When I read this passage I shudder with awe. (I urge those who feel likewise to read the full essay. It is brimming with inspiration.) Brandom is unequivocal in his resolution of the tension between our two duties. Our highest moral worth is our fruitfulness and our moral duty to reduce the suffering and deprivation of others is second-hand because such suffering interferes with joining the fruitful conversation of humanity.

Others may recoil in horror at such a passage. Rorty says as much in the paragraph just before the one I quoted at the beginning of this essay:

In such passages as this, Brandom leaves himself open to the same accusations of pseudo-aristocratic condescension and ivory-tower aestheticism as are frequently leveled at me. He courts them when he sympathizes with my suggestion that “our overarching public purpose should be to ensure that a hundred private flowers blossom” . He courts them again when he goes on to say that “pain, and like it various sorts of social and economic deprivation, have a second-hand, but nonetheless genuine, moral significance”.

Such a different reactions are to be expected. Brandom quotes Rorty:

The demands of self-creation and human solidarity [are] equally valid, yet forever incommensurable.
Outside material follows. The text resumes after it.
["H", 0.5, 0.8333, 0.3431], ["H", 0.6667, 0.6667, 0.3431], ["H", 0.6667, 0.1667, 0.3431], ["H", 0.8333, 0.5, 0.3431], ["H", 0.0, 0.8333, 0.3431], ["H", 1.0, 0.3333, 0.3431], ["Ga", 0.0022, 0.5051, 0.999], ["Ga", 0.1647, 0.8391, 0.999], ["Ga", 0.9925, 0.9984, 0.0], ["Ga", 0.1647, 0.3356, 0.0019], ["Ga", 0.3368, 0.666, 0.001], ["Ga", 0.3347, 0.1658, 0.0007], ["Ga", 0.4992, 0.5004, 0.0024], ["Ga", 0.6646, 0.8386, 0.9998], ["Ga", 0.4964, 0.9955, 0.9996], ["Ga", 0.6675, 0.3317, 0.9946], ["Ga", 0.831, 0.6658, 0.0019], ["Ga", 0.8407, 0.1716, 0.0015], ["N", 0.1703, 0.6733, 0.0123], ["N", 0.331, 0.9986, 0.0145], ["N", 0.1644, 0.1656, 0.0125], ["N", 0.3336, 0.499, 0.0152], ["N", 0.4981, 0.8324, 0.0151], ["N", 0.5034, 0.3337, 0.0129], ["N", 0.6651, 0.6702, 0.0138], ["N", 0.8318, 0.0009, 0.0152], ["N", 0.6663, 0.1672, 0.0116], ["N", 0.8313, 0.4972, 0.0129], ["N", 0.9978, 0.8339, 0.0137], ["N", 0.0033, 0.3419, 0.0153], ["Ga", 0.1672, 0.6679, 0.0549], ["Ga", 0.333, 0.999, 0.0557], ["Ga", 0.1663, 0.1662, 0.0553], ["Ga", 0.3334, 0.5002, 0.0565], ["Ga", 0.5001, 0.8336, 0.056], ["Ga", 0.5016, 0.333, 0.0551], ["Ga", 0.6666, 0.6681, 0.0558], ["Ga", 0.8329, 0.9998, 0.0561], ["Ga", 0.6661, 0.1673, 0.0545], ["Ga", 0.8325, 0.4981, 0.0549], ["Ga", 0.0002, 0.8337, 0.0557], ["Ga", 0.0003, 0.3348, 0.0563], ["N", 0.0, 0.5, 0.0694], ["N", 0.1667, 0.8333, 0.0694], ["N", 0.0, 0.0, 0.0694], ["N", 0.1667, 0.3333, 0.0694], ["N", 0.3333, 0.6667, 0.0694], ["N", 0.3333, 0.1667, 0.0694], ["N", 0.5, 0.5, 0.0694], ["N", 0.6667, 0.8333, 0.0694], ["N", 0.5, 0.0, 0.0694],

This is what Rorty wrestled with his entire life — Trotsky and wild orchids — the incommensurable demands of public and private moral duties. Like Brandom and Rorty, while I feel a deep and genuine public duty, my reason for being is my private duty to fruifulness. And I deeply respect those who tilt the balance in the other direction.

[UPDATE 2022–02–07: In a comment to this essay, I discuss a resolution to the tension between human creation and human solidarity (or at least a away of balancing them:

So our highest moral duty can be to reduce suffering in the world, but that duty is merely instrumental to our achieving our highest moral worth: fully engaged participants in the conversation of humanity. If we were to somehow create a world without suffering, but at the cost of it being a world in which the conversation of humanity was severely limited, that would be the ultimate dystopia, cf. ‘Brave New World’.]